The fight was not without problems for referee Laurence Cole. Early in the fight, he warned both fighters for usually elbows and forearms. Later he warned Broner for pushing off. He did that at least three more times, without levying a penalty? In the 8th round, Maidana caught Broner again with another left. Broner went down and seemed clearly to be in trouble. Maidana closed quickly, hoping to end the fight. Broner grabbed and held on tight. Maidana tried to break free, and when he couldn’t do so, he brought his head up from Broner’s chest to a spot under Broner’s chin. It was an obvious attempt by Maidana’s to break Broner’s death grip.
Referee Cole saw it as intentional. Broner saw his chance for an Academy Award, and grimaced, sinking to the canvas. Cole sent Maidana to a neutral corner, and then proceeded to see if Broner was alright. He then gestured to the judges that they should deduct a penalty point from Maidana for a penalty point. More damaging for Maidana was the rest Cole gave Broner, who seemed to be milking it for all it was worth. As Paulie Malignaggi later said, the so called head butt didn’t seem anywhere near as damaging as the punch that preceded it. Hence, Broner escaped to the bell.
Broner was clearly losing the fight. He knew it. His corner knew it, as did everyone else. He had to do something dramatic to breath life into any hope he might have of winning the fight. In the 11th round, he got a tired Maidana to move back. He once again tried to walk him down, and got his jab going, and then showed the promised speed his fans hoped for.

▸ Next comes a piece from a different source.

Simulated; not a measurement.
{"formula": "Na2UO2(P2O7)", "space_group": "Pna2_1", "property": "point defect", "of": {"defect": "O vacancy", "site": ["O", "4a", 0.2247, 0.5343, 0.2505]}, "method": {"name": "r²SCAN supercell at one k-point, searched from several starting structures in PBEsol, corrected for its size, and set against HSE06's band edges", "program": "VASP 6.6.1, with our DFT code for the band edges and the permittivity, and pydefect 0.10.1 for the correction", "known_error": "Seven anion vacancies' levels were 0.6 eV from measured ones on average; formation energies were 0.5 eV off for Schottky and Frenkel pairs, nearly all in halides, and a like calculation of neutral oxygen vacancies was 0.8 eV off."}, "notes": ["The remaining notes are on the crystal's structure and ground state.", "Where empty 5f levels set the gap, that in r²SCAN can be far narrower than a hybrid functional's, and we haven't tested it against measurement.", "With spin–orbit coupling a gap in r²SCAN is usually too narrow, so it needn't be nearer the real one than the gap without."], "caution": "Some of these results are doubtful; see the notes after them.", "values": {"host_band_gap_eV": 4.31, "stable_charges": [2, 1, 0], "further_charges_may_be_stable": true, "transition_levels": [{"charges": "+2/+1", "above_valence_band_eV": 1.1, "below_conduction_band_eV": 3.21}, {"charges": "+1/0", "above_valence_band_eV": 2.94, "below_conduction_band_eV": 1.36}], "formation_energy_with_fermi_level_at_valence_band_top_eV": {"+2": -2.39, "+1": -1.29, "0": 1.65}, "formation_energy_with_fermi_level_in_mid_gap_eV": 0.86, "growth_for_these_energies": {"favours_the_defect": "most", "chemical_potentials_from_elements_at_0_K_eV": {"O": -2.16}, "in_equilibrium_with": ["solid Na₄P₂O₇ from the Materials Project", "solid UO(PO₄) (structure by analogy)"]}, "opposite_growth": {"chemical_potentials_from_elements_at_0_K_eV": {"O": -1.1}, "in_equilibrium_with": ["O₂ gas at 1000 K and 1 bar"], "adds_to_formation_energy_eV": 1.06}, "unpaired_electrons": {"+2": 0, "+1": 1, "0": 2}, "capture_of_a_carrier": {"charge_before": 0, "captures": "hole", "zero_phonon_line_eV": 2.95, "relaxation_energy_eV": 0.56, "mean_phonon_energy_meV": 101, "huang_rhys_factor": null, "classical_barrier_to_nonradiative_capture_eV": 2.51, "emission_peak_if_radiative_eV": 2.38, "emission_width_at_300_K_eV": 0.57}}, "structure": {"cell": {"a": 13.317, "b": 8.089, "c": 6.976}, "sites": [["Na", "4a", 0.0327, 0.017, 0], ["Na", "4a", 0.1643, 0.265, 0.2672], ["U", "4a", 0.2001, 0.7507, 0.2601], ["P", "4a", 0.0767, 0.3421, 0.7604], ["P", "4a", 0.0972, 0.7113, 0.7601], ["O", "4a", 0.0109, 0.8308, 0.7567], ["O", "4a", 0.0214, 0.7533, 0.2515], ["O", "4a", 0.0437, 0.5314, 0.7764], ["O", "4a", 0.14, 0.2915, 0.9337], ["O", "4a", 0.1447, 0.3164, 0.5882], ["O", "4a", 0.1762, 0.9697, 0.264], ["O", "4a", 0.1613, 0.7121, 0.5798], ["O", "4a", 0.1639, 0.7334, 0.9357], ["O", "4a", 0.2247, 0.5343, 0.2505]], "relaxed_in": "r²SCAN", "starting_structure": "a measured one from the Crystallography Open Database"}, "ground_state": {"method": "r²SCAN", "program": "our DFT code", "energy_above_hull_meV_per_atom": 0, "magnetic_order": "none"}, "notes_on_the_results": {"notes": ["Charges from +2 to 0 were calculated, in a supercell of 112 atoms whose images lie 10.7 Å apart. There, at one mean-value k-point, away from Γ, VASP relaxed eight defect structures with PBEsol, and then, with r²SCAN, the best at each charge that the defect held. A relaxation stops, often at its first step in the second functional, once it is predicted to gain under 4 meV more in the first or 8 meV in the second, and that gain is counted. One that runs out of steps may have up to 50 meV left. The size correction (after Kumagai and Oba) uses a static permittivity of 6.5 to 11.9 by axis. Of three sites it is on the one that is lowest at a charge of +2, by 0.16 and 0.46 eV in PBEsol. Its other charges were started only there, and on another site its levels may differ. Of the nine sites that O has, only three were calculated.", "Aligned by the mean electrostatic potential, HSE06's valence-band top lies 0.75 eV below r²SCAN's, and its conduction-band bottom 0.94 eV above r²SCAN's, whose gap is 2.62 eV with the supercell's settings. These values leave out spin–orbit coupling, which narrows the ground state's gap by 0.26 eV. Unless it is said below, a deep level stays put while those edges move, so its depth changes by that edge's shift.", "At a charge of +2, its nearest U (at first 1.78 Å away) moves about 0.05 Å outwards. At a charge of +1, with one unpaired electron and 92% of the atoms' spin on one U, its nearest U (at first 1.78 Å away) moves about 0.1 Å outwards. At a charge of 0, with two unpaired electrons and 79% of the atoms' spin on one U, its nearest U (at first 1.78 Å away) moves about 0.1 Å outwards.", "At a charge of 0 the defect can capture a hole from the valence-band top, which frees 2.95 eV. The atoms then move, by 2.1 amu^½ Å in mass-weighted distance, and give 0.56 eV to phonons, so the emission peaks at 2.38 eV. Of that relaxation, 0.35 eV is the correction for the cell's size, mostly for the ions' polarisation beyond it. The motion and its forces are only those within the cell. By the forces that set off that motion, the phonons' mean energy is 101 meV, and so the Huang–Rhys factor is 5.6. That makes the band 0.56 eV wide at half its height in the cold, and 0.57 eV at 300 K. The two states' parabolas cross 2.5 eV up, which is the classical barrier to capture without light. Any error in HSE06's gap passes into these energies. Stiff modes rule the phonons' mean energy, and far softer ones the atoms' motion, so that Huang–Rhys factor can't be trusted. The hole is taken from its band's edge, though by this method it first traps itself in this crystal, by 0.82 eV, which would lower the zero-phonon line by as much. In our tests in GaN, this method's emission peaks were 0.15 to 0.9 eV too low.", "Much of the conduction-band bottom lies on U, whose 5f levels r²SCAN misplaces, so the defect's levels are less sure than usual. No run was made at a negative charge, since the search stops where PBEsol shows no level of the defect's own for more electrons, so such a state isn't ruled out.", "O₂ is taken as no richer than at 1000 K and 1 bar, and all else is at 0 K. With the Fermi level less than 1.29 eV above the valence-band top its energy is below zero, so it would form until it had pushed the Fermi level back.", "Each charge's spin was chosen at a k-point that splits degenerate levels, and in PBEsol unless another came close there, so a higher one may be the true one. HSE06 often makes so wide a gap too narrow, by a few tenths of an eV or, in the widest, by over 2 eV, so levels may lie further from one edge or both than is given, and one just inside the true gap may be missed. The edges' error also passes into the formation energies of charged states, and of those with a shallow or localised carrier.", "The remaining notes are on the crystal's structure and ground state.", "The ground state's band edges weren't searched for again with spin–orbit coupling, so its gap with that may be too wide."]}, "run_times": {"this_property": ["Our DFT code, r²SCAN single point (56 atoms, 18 k-points): 14 s on 16 vCPUs (AMD EPYC).", "Our DFT code, HSE06 single point (56 atoms, 18 k-points): 4.5 min on 32 vCPUs (AMD EPYC).", "Our DFT code, r²SCAN single point with band energies (56 atoms, 32 k-points, bands at 4 k-points): 23 s on 16 vCPUs (AMD EPYC).", "Our DFT code, r²SCAN DFPT Γ-point phonons, permittivity and Born charges with their ground state (56 atoms, 24 k-points, 96-point k-mesh for the field's response in a reduced basis): 2.3 h on 16 vCPUs (AMD EPYC).", "pydefect, finite-size charge corrections, 10 runs: 2 to 3 s each on 4 vCPUs (AMD EPYC), summing to 24 s.", "Its runs, timed or not, include those on the perfect crystal, and any on an element, but not those behind its hull of competing phases."]}}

He started bouncing hard sharp shots off of Maidana’s now more stationary head. Maidana seemed somewhat vulnerable, and Broner fans wondered if their guy might pull the fight out.
However, once again Maidana dug deep and started back on the offensive. He got his own jab going, and then strung a few more of those strange looking combinations together, and had enough left to do the same in the 12th and final round. As a result, Maidana won a UD and the WBA World welterweight title. Merry Christmas.